The night started out normal. I was a little reckless with my alcohol intake, especially considering that I had work early the next day, but a 6 AM wake-up call has never stopped me from partying before.
I went out knowing full well that I was going to see Freddy*, my fuck buddy, later on. We weren’t friends. We didn’t even speak other than to ask for sex. The arrangement worked well for both of us. We got what we both wanted and he was leaving the state in less than a week. That night, our sexting escalated quickly. The whole time, I tossed back drink after drink. We arranged to meet up after I left the bar, and with those plans in place, I proceeded to dance the night away.
I don’t remember leaving.
If I didn’t have the Uber receipts from that night, I wouldn’t even know how I got home. I have no recollection of meeting up with Freddy or how we got into my apartment. The first clear memory I have is when my drunken mind surfaced mid-sex and I had no idea what was going on nor did I know how we both ended up naked in my bed. We were both wasted.
I went in and out of self-awareness. The whole memory is like watching a video of stills that don’t fit a coherent timeline. I let Freddy do whatever he wanted to me, because this was what I’d asked for, right? He was a good guy…kinda weird, but this was completely consensual.
I woke up the next day with condom wrappers on my floor, my hips sore, and my stomach in knots because I realized that I could only recall random blips of the night before.
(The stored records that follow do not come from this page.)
Calculated properties

| Formula | Space group | Case | Functional | Remark | Result |
|---|---|---|---|---|---|
| PdAu12In6 | R-3, No. 148 | (0001) slab, 8.0 Å thick layer | HSE06 | doubtful | density of electronic states g(E) within roughly 0.2 eV on either side of the Fermi level 0.235 states/eV per atom |
| molybdenum hemicarbide | R-3m, No. 166 | - | HSE06 | - | density of electronic states g(E) within roughly 0.2 eV on either side of the Fermi level 0.407 states/eV per atom; mean carrier speed at the Fermi energy 6.705 10⁵ m/s |
| Sc2Co3Si | P63/mmc, No. 194 | (10-10) slab, 4.3 Å thick layer | PBEsol | - | density of electronic states g(E) within roughly 0.2 eV on either side of the Fermi level 1.064 states/eV per atom; largest local spin magnetic moment μ_spin 1.018 Bohr magnetons |
| SrAu2Cu | R-3m | - | PBEsol | - | density of electronic states g(E) within roughly 0.2 eV on either side of the Fermi level 0.284 states/eV per atom; mean carrier speed at the Fermi energy 7.796 10⁵ m/s |
| HfTiMnRh | P4mm | (110) surface, 4.4 Å film | r2SCAN | doubtful | density of electronic states g(E) within roughly 0.2 eV on either side of the Fermi level 0.968 states/eV per atom; spin polarization near the Fermi level -41.37 %; largest local spin magnetic moment μ_spin 3.250 Bohr magnetons |
| Mn6FeCo5 | Immm | (001) surface, 17.8 Å film | r2SCAN | - | density of electronic states g(E) within roughly 0.2 eV on either side of the Fermi level 0.774 states/eV per atom; spin polarization near the Fermi level 28.74 %; largest local spin magnetic moment μ_spin 3.736 Bohr magnetons |
| RhPt3 | I4/mmm, No. 139 | (100) slab, 9.7 Å thick layer | HSE12s | - | density of electronic states g(E) within roughly 0.2 eV on either side of the Fermi level 1.172 states/eV per atom |
| PtPd2Ag6 | C2/m, No. 12 | (100) slab, 4.2 Å thick layer | r2SCAN | doubtful | density of electronic states g(E) within roughly 0.2 eV on either side of the Fermi level 0.412 states/eV per atom |
| ScHfRuCo | P4mm, No. 99 | (110) slab, 4.5 Å thick layer | r2SCAN | - | density of electronic states g(E) within roughly 0.2 eV on either side of the Fermi level 0.831 states/eV per atom; spin polarization near the Fermi level -25.32 %; largest local spin magnetic moment μ_spin 1.501 Bohr magnetons |
| AuCu2 | I41/amd, No. 141 | (001) slab, 5.7 Å thick layer | optB86b-vdW | - | density of electronic states g(E) within roughly 0.2 eV on either side of the Fermi level 0.329 states/eV per atom |
| Nb3W | R-3m, No. 166 | (0001) slab, 4.6 Å thick layer | PBEsol | - | density of electronic states g(E) within roughly 0.2 eV on either side of the Fermi level 1.069 states/eV per atom |
| La3Pt2Cu4 | - | (001) film, about 8 Å thick ({10-11} on the underlying hexagonal axes), with Au for the outermost Cu | HSE06 | - | density of electronic states g(E) within roughly 0.2 eV on either side of the Fermi level 0.374 states/eV per atom |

Compound & Space group & System & Theory & Remark & Result \\
\hline
3C-silicon carbide & - & substitutional Fe impurity at the Si site (FeSi), charge +1, 1 unpaired electron & HSE06 hybrid DFT & from a small supercell, whose images affect the defect strongly & separation between the iron atom and each of its 4 nearest carbon atoms 1.89 Å; stretching force constant between iron and each of its 4 nearest carbon atoms 8.4 eV/Å² \\
carbon & #227 & Fe in an interstitial position (Fe_{i}), neutral, 2 unpaired electrons & r2SCAN meta-GGA & - & distance between Fe and its 7th closest C neighbour 1.85 Å; bond-stretching force constant k between Fe and its 7th closest C atom 16.8 eV/Å²; distance between Fe and its 8th closest C neighbour 2.02 Å; bond-stretching force constant k between Fe and its 8th closest C atom 9.0 eV/Å²; interatomic distance r between Fe and its 9th–10th closest C atoms 2.04 Å; Fe–C stretching force constant for the 9th to 10th nearest C atoms 8.4 eV/Å² \\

I pulled myself together as best I could and made myself go to work, but the damage was already done. That night was my undoing. I came apart at the seams. The fabric of this fake reality I’d created for myself ripped right from under me.
Freddy and I shouldn’t have had sex that night, but that was a mistake we both made. I take responsibility for my bad life choices, because, well, I can’t blame Freddy for the downward spiral that happened afterwards. It wasn’t the tequila sloshing around in the pit of my stomach that made me throw up the first time. I can’t even blame it on the greasy breakfast I ate in a desperate attempt to sober up.
It was the fact that every feeling I had that morning; the nausea, confusion, embarrassment and overwhelming shame…they were all feelings I knew all too well. I am no stranger to self loathing but I hadn’t felt that specific mix of emotions in years. I felt as though I’d been ricocheted back into the emotional hell of my past self.
When I was 8 years old, I was repeatedly molested by a family member I trusted.
It started out innocently enough with hugs that went on too long and sitting on his lap for hours at a time. After awhile, he got bolder. He was constantly telling me how “pretty” I was. Buying me clothes and watching me change. Showing me clips of porn as he touched my shoulders and then my legs. I didn’t understand his intentions the first time we were alone, but when he worked up to touching me, I didn’t know how to say no.
For sixteen years, I suppressed the memories of what happened to me. Unfortunately, this drunken encounter brought up those same emotions inside me. I remember the confusion about what was happening and even worse, about why I didn’t like it. Someone who loved me was doing grownup things with me and yet, I hated every minute of it.
Each time, I was struck by another phantom hand touching me without my permission.
When I squeezed my eyes shut and hoped for it to be over, I wasn’t stuck in my 24-year old body anymore. I was 8 years old, alone and afraid, in what was supposed to be a safe place. I spent sixteen years suppressing a year of my life that I couldn’t speak of. I didn’t want to be a burden. I didn’t want to share my depression, for that of all things, was mine…I didn’t want to tell anyone that
he was my trigger.
He had power over me then, and it turned out, he still had it sixteen years later. My behavior didn’t make sense without the back story, but the back story was too painful for me to speak about. Telling the story made it real again, but I let him destroy me as a child. I won’t let him take the rest of my life.
I’ve survived tragedy after tragedy and heartbreak after heartbreak. I’ve been ignored and left behind. I walked through fire to get to this age, to create the beautiful memories that I have, and to find my way. He’s my trigger, but I won’t let him hurt me anymore. I gave him power by letting him be a shameful secret. I let him haunt me. He’s always been the demon I couldn’t face.
Instead, I let the floodgates open. The memories, the self loathing, and helplessness; it all came back with terrifying clarity and I cried for what felt like hours. I thought about my 8-year old self sitting back and taking things she didn’t deserve, but having the courage to walk out and having the strength to continue on. I realize that I may be crying while facing my past, but I won’t run anymore. I’m taking my power back and I’m never letting anyone else have it.